**Your tasks:**
**a.** List every actor that the review of Titanic home video releases names as having an uncredited turn in A Night To Remember.
**b.** Answer these questions from the review of Titanic home video releases.
(i) Which three grades are given for Extras?
(ii) In what format is James Cameron's 1997 film being issued theatrically?
(iii) Which filmmaker is credited with the 1958 hit A Night To Remember?

**Supplied text:**
--
A Night To Remember (1958/Criterion Blu-ray)/Titanic: The Complete Story (History Channel/A&E DVDs)/Titanic: The Definitive Documentary Collection (Mill Creek DVDs)

 

Picture: B/C/C     Sound: B-/C+/C     Extras: B/C-/D     Films: B/B/B-

 

 

With James Cameron’s 1997 megahit Titanic being issued in 3D theatrically and on the 100th Anniversary of its disastrous maiden voyage, some timely home video releases accompany both.

 

 

Roy Ward Baker is one of the most successful British filmmakers of all time, a journeyman with an amazing career and his 1958 hit A Night To Remember is one of the few films on the subject to hold up so long after it was made and long after Cameron’s film became such a huge hit.  One reason is that it is about many specific persons, so well researched and the disaster is more a British affair than an American or Canadian one.  Also, it has an exceptional cast of actors, including up and coming faces, including Kenneth More, Honor Blackman, David McCallum, Michael Goodliffe, Alec McGowen, Andrew Keir, Gerald Harper, and Lawrence Naismith among them, along with uncredited turns by Desmond Llewellyn, Bernard Fox, Jeremy Bulloch and even Sean Connery.
--
**Recorded information:**
First-principles data

BaCrP2O7 (P-1) by r2SCAN+U => C11 205 GPa, C12 37.4 GPa, C13 53.3 GPa, C22 72.3 GPa, C23 27.4 GPa, C33 142 GPa
CoSb2S2O4F12 (P-1) by r2SCAN+U+rVV10 => C44 5.2 GPa, C55 10.3 GPa, C66 13.2 GPa, C14 -4.6 GPa, C15 -0.5 GPa, C16 -1.5 GPa
ScTaRu2 (P4/mmm) by r²SCAN => C11 360 GPa, C12 173 GPa, C13 121 GPa, C33 415 GPa, C44 92.9 GPa, C66 148 GPa
CuMg2Nb2O8 (C2/c) by r²SCAN (remark: elastically unstable) => C46 72.6 GPa
Cu6ZnGa2 (C2/m) by r²SCAN => C44 69.7 GPa, C55 36.3 GPa, C66 79.9 GPa, C15 39.7 GPa, C25 -12.1 GPa, C35 -27.6 GPa
SrTi(PO4)2 (C2/m) by r²SCAN => C46 -16.7 GPa
C2HN3 (Cmc2_1) by r²SCAN => C44 333 GPa, C55 227 GPa, C66 217 GPa
La5Bi2O12 (C2/m) by r²SCAN => C11 198 GPa, C12 80.3 GPa, C13 88.2 GPa, C22 219 GPa, C23 82.0 GPa, C33 174 GPa
Hf2Mo2C3 (C2/m) by r²SCAN => C11 352 GPa, C12 123 GPa, C13 180 GPa, C22 442 GPa, C23 106 GPa, C33 466 GPa
MgRu2O6 (P321) by r²SCAN => C11 375 GPa, C12 145 GPa, C13 165 GPa, C33 286 GPa, C44 172 GPa, C14 1.7 GPa
Ca2SnO2Se2 (C2/m) by r²SCAN (remark: elastically unstable) => C44 3.2 GPa, C55 39.2 GPa, C66 18.1 GPa, C15 -12.2 GPa, C25 0.5 GPa, C35 -4.1 GPa
IrSi3P2 (P1) by r²SCAN => C44 88.6 GPa, C55 120 GPa, C66 122 GPa, C14 6.3 GPa, C15 3.1 GPa, C16 -19.3 GPa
--
**Solutions below:**
**a.** Desmond Llewellyn, Bernard Fox, Jeremy Bulloch, Sean Connery

**b.**
(i) B/C-/D
(ii) 3D
(iii) Roy Ward Baker